Gustavo Gimeno © Marco Borggreve
Gustavo Gimeno
© Marco Borggreve

The open-hearted tunes evoke wide Western plains – Copland by way of Transylvania – amid flashes of high Romanticism and the peculiar IMD (Inter Modulation Distortion) that Ligeti found so fascinating; demonstrated best by the pulses created by multiple Alpine horns playing intensely not well-tempered scales. The opening of the Adagio ma non troppo almost exactly matches the beginning of Bruckner's Seventh Symphony and the final movement, announced by trumpet and rustling strings, inevitably recalled the finale of Bartók’s Concerto for Orchestra. All these influences are so gracefully integrated into the music that they almost escape notice. Throughout the afternoon, Gimeno played down his own presence on the podium. It is nice when conductors do that; it allows attention to rest on the music, unless it is warning of a sudden fortissimo.

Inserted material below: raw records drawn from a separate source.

r2SCAN-D4//ωB97X-D3(BJ) run on gas-phase dissociation MnCp2 → MnCp + Cp (remark: not checked against measurements; a ground state's spin is unsure) finished: D_0 = 2.92 eV
PBE0-D3(BJ)//ωB97X-D3(BJ) run on reaction IrI₃(g) → IrI₂(g) + I(g) (remark: not checked against measurements; includes a large, rough spin-orbit shift; a ground state's spin is unsure) finished: D_0 = 1.47 eV
ωB97M-V//ωB97X-D3(BJ) run on dissociation of gaseous W(C₂H₄)(CO)₅ into W(C₂H₄)(CO)₄ and CO (remark: not checked against measurements) finished: D_0 = 1.53 eV
CCSD(T)//ωB97X-D3(BJ) run on reaction ZrCl(OH)₃(g) → Zr(OH)₃(g) + Cl(g) (remark: not checked against measurements) finished: D_0 = 5.13 eV
r2SCAN-D4//ωB97X-D3(BJ) run on the gas-phase dissociation ZrMeF2 → ZrMeF + F (remark: not checked against measurements; a ground state's spin is unsure) finished: D_0 = 6.92 eV
ωB97M-V//ωB97X-D3(BJ) run on dissociation of gaseous TeO(OH)₂ into TeO(OH) and OH (remark: not checked against measurements) finished: D_0 = 3.15 eV
B2GP-PLYP-D3(BJ)//ωB97X-D3(BJ) run on gas-phase dissociation SbH2(NEtMe) → SbH2 + NEtMe (remark: not checked against measurements) finished: D_0 = 2.03 eV
ωB97M-V//ωB97X-D3(BJ) run on the gas-phase dissociation dmap → (CH3)2NCH2CHO + CH3, parent molecule: 1-dimethylamino-2-propoxyl radical (remark: not checked against measurements) finished: D_0 = 0.45 eV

In Mozart’s Violin Concerto no. 3 in G major, K216, Renaud Capuçon was a smooth, engaging soloist; his habit of elegantly stomping around towards the ends of harmonic sequences added an entertaining degree of theatricality, and as the excitement mounted, so did the stomping. Balances were not always ideal and not enough space was given for the oboe to center its little tune, but there was a genuine sense of dialogue between the Frenchman and the orchestra which the Spanish conductor seamlessly facilitated. 

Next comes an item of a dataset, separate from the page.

Calculated properties

According to DFT (LDA), germanium incorporated on the arsenic sublattice in a sheet of AsP (6.25% Ge) has a net spin moment of the cell of 1 μB and a largest spin moment on one atom of 0.446 μB.
According to BEEF-vdW, Y8CuAu5Zn2 (I4/mmm) has a density of states within about 0.4 eV of the Fermi level of 0.749 states/eV per atom.
At the DFT (r2SCAN) level, a LaRuSn(001) slab (C2/m, #12) (19.9 Å film) shows a work function of 2.78 eV.
According to hybrid DFT (HSE06), AgCdGaSe3 (Cc, #9) has a density of 5.517 g/cm³, a mean distance to the nearest neighbour of 2.481 Å, a lattice constant a of 7.378 Å, a lattice constant b of 12.58 Å, a lattice constant c of 7.378 Å and a β of the conventional cell of 112.1 °.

The Adagio featured limpid violin playing, yet the tempo was glacial rather than the slow yet graceful that Mozart had in mind. The finale found a rakish Capuçon crossing swords with Mozart’s delicious sense of humor, and with a few bars of the fastest sixteenth-note passagework. 

After intermission, it was good to bask in the vast Northern diorama that is Sibelius’ First Symphony, and Gimeno mostly let it go by itself. The opening clarinet solo lay suspended in space until the Allegro energico took off, the strings rustling than shining like an aurora borealis. In the second movement string-wind balances were problematic. The fugue in the Scherzo was initially untidy but eventually gathered momentum, and the little double bass solo was very cool. The orchestra let loose in the finale, and overall, the performance deserved the cheers of the audience.